The TEA, tasked with overseeing and supporting about 1,200 school districts in the state, will begin to interview candidates for the board of managers with the goal of placing them in charge by June 1, according to the documents. People seeking to be on the board of managers must be eligible voters living within the Houston ISD boundaries. The TEA commissioner decides how long the board is in place.
Houston ISD would become the largest district the agency has taken over since 2000.
TEA Commissioner Mike Morath and the agency first moved to force out the district’s school board in 2019 in response to allegations of misconduct by trustees and years of low student performance at Phillis Wheatley High School.

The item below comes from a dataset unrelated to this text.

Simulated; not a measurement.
{"formula": "ScMgHf", "space_group": "P4/nmm", "property": "orbital make-up of the electronic states", "method": {"name": "r²SCAN, with Löwdin's projections of the states", "program": "our DFT code", "known_error": "In our tests on 61 crystals, our DFT code and VASP agreed within 0.05 eV on a centre and 1 point on a share nine times in ten, but another choice of orbitals often changes a share by 10 to 60% of itself, and typically moves a centre by 0.1 eV, or by 0.3 for an early metal's d and 0.7 for a metal's p."}, "notes": ["Our DFT code projects the states on free atoms' orbitals, made orthogonal by Löwdin's method, and our own script averages over energy, so counts and shares are approximate.", "A shell's centre is the mean energy of the middle 80% of its filled states, over all its element's atoms, and its marks are the means around their 10% and 90% points. Its count includes its share of the bonds, so a formally empty shell has one too.", "Energies are from the Fermi level, and states are counted down to −17 eV. A shell may have gaps between its marks, so its centre is a mean and needn't be a level. Weight in a distant band can pull a mark far out, and the centre too.", "Densities of states are of both spins, and are converged to about 5%, except beside narrow peaks and in dips. Those at the Fermi level are averaged over about 0.1 eV, so beside a steep edge they take in its tail.", "The rest of the states lies in shells that aren't named, such as most elements' outer s, or in no orbital, as between the atoms. Most metals' empty p shells aren't projected on, so their neighbours' counts and shares take in part of that weight.", "The d shell of Sc is wide enough to take in part of the neighbours' states, so its weight in the filled states and at the Fermi level can be too high.", "These states are calculated without spin–orbit coupling, which would split Hf 5d."], "structure": {"origin_choice": 2, "cell": {"a": 3.207, "c": 13.391}, "sites": [["Sc", "2c", 0.25, 0.25, 0.2462], ["Mg", "2c", 0.25, 0.25, 0.5799], ["Hf", "2c", 0.25, 0.25, 0.9164]], "relaxed_in": "r²SCAN", "starting_structure": "a calculated one from the Alexandria database"}, "values": {"filled_shells": {"Sc 3d": {"electrons_per_atom": 2.0, "centre_eV": -0.97, "lower_mark_eV": -2.5, "upper_mark_eV": -0.2}, "Hf 5d": {"electrons_per_atom": 3.1, "centre_eV": -1.34, "lower_mark_eV": -2.9, "upper_mark_eV": -0.3}}, "states_at_the_fermi_level_per_eV_per_atom": 0.71, "mean_states_per_eV_per_atom_in_ranges_from_the_fermi_level": {"−1.5 to 0 eV": 0.99, "−0.3 to 0 eV": 1.09, "0 to 0.3 eV": 0.75, "0 to 1.5 eV": 0.92}, "shares_at_the_fermi_level_percent": {"Hf 5d": 38, "Sc 3d": 37, "the rest": 25}, "states_at_the_fermi_level_per_eV_per_atom_of_its_element": {"Sc 3d": 0.79, "Hf 5d": 0.81}}, "ground_state": {"method": "r²SCAN", "program": "our DFT code", "energy_above_hull_meV_per_atom": 15, "magnetic_order": "none"}, "notes_on_the_results": {"notes": ["Within 1.5 eV of the Fermi level the density of states, per eV and atom and averaged over about 0.1 eV, is highest (1.29) at −0.25 eV. Within 1.5 eV of the Fermi level it is lowest (0.69) at +0.10 eV."]}, "run_times": {"this_property": ["Our DFT code, r²SCAN single point with density of states (6 atoms, 363 k-points, 2,000-point k-mesh for the density of states): 35 s on 4 vCPUs (AMD EPYC)."]}}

Houston ISD sued, and in 2020, a Travis County district judge halted Morath’s plan by granting a temporary injunction. The case eventually reached the Texas Supreme Court last October, when the agency’s lawyers argued that a 2021 law — which went into effect after the case was first taken to court — permits the TEA commissioner to replace a school board and its superintendent if one of its schools receives consecutive years of failing grades.
The Texas Supreme Court threw out the injunction in January and formalized its decision March 1, clearing the path for the TEA to put in place new school board members, who could then vote to end the lawsuit.
Houston ISD has 276 schools and an enrollment of nearly 200,000 students.
Student outcomes have improved at both Phillis Wheatley and the district at large since Morath first announced a possible takeover. The TEA, which grades schools and districts each year based on their academic achievement, gave the high school a grade of F in 2019. Last year, Phillis Wheatley got a C, and Houston ISD as a whole received a B. In the past 19 months, HISD has made strides in reducing the number of its campuses with a D or F rating from 50 to 10. Ninety-four percent of HISD schools now earn a grade of A, B or C.
The TEA has taken over 15 school districts. It still manages Marlin ISD, outside of Waco, and Shepherd ISD, east of Conroe. The agency gave back control of eight districts to their local school boards; in other instances, it has shut them down or annexed them to other districts.
Supporters of the state’s takeover of Houston ISD say it would be a way to get faltering school districts back on track. Critics say it undermines the community’s will by removing the district’s elected school board members, and they worry the move could lead to layoffs. Days before the TEA confirmed the takeover, parents and teachers at HISD’s State of the Schools luncheon on March 3 called the plan an insult after the district’s improvements and an unnecessary disruption in the middle of the spring semester.
Ruth Kravetz, co-founder of the Community Voices for Public Education, a local education advocacy group, said the commissioner should have been congratulating Houston ISD for its recent academic improvement instead of punishing it.
"The takeover of the largest school district in Texas is a politically motivated, irresponsible experiment that will worsen inequities and disenfranchise Houston voters," she said.
Jackie Anderson, president of the Houston Federation of Teachers, said the teachers union opposes the state replacing the democratically elected board.
“We will work night and day to make sure that students have access to specific programs and services that they need and deserve to receive a high-quality public education in Houston schools,” she said.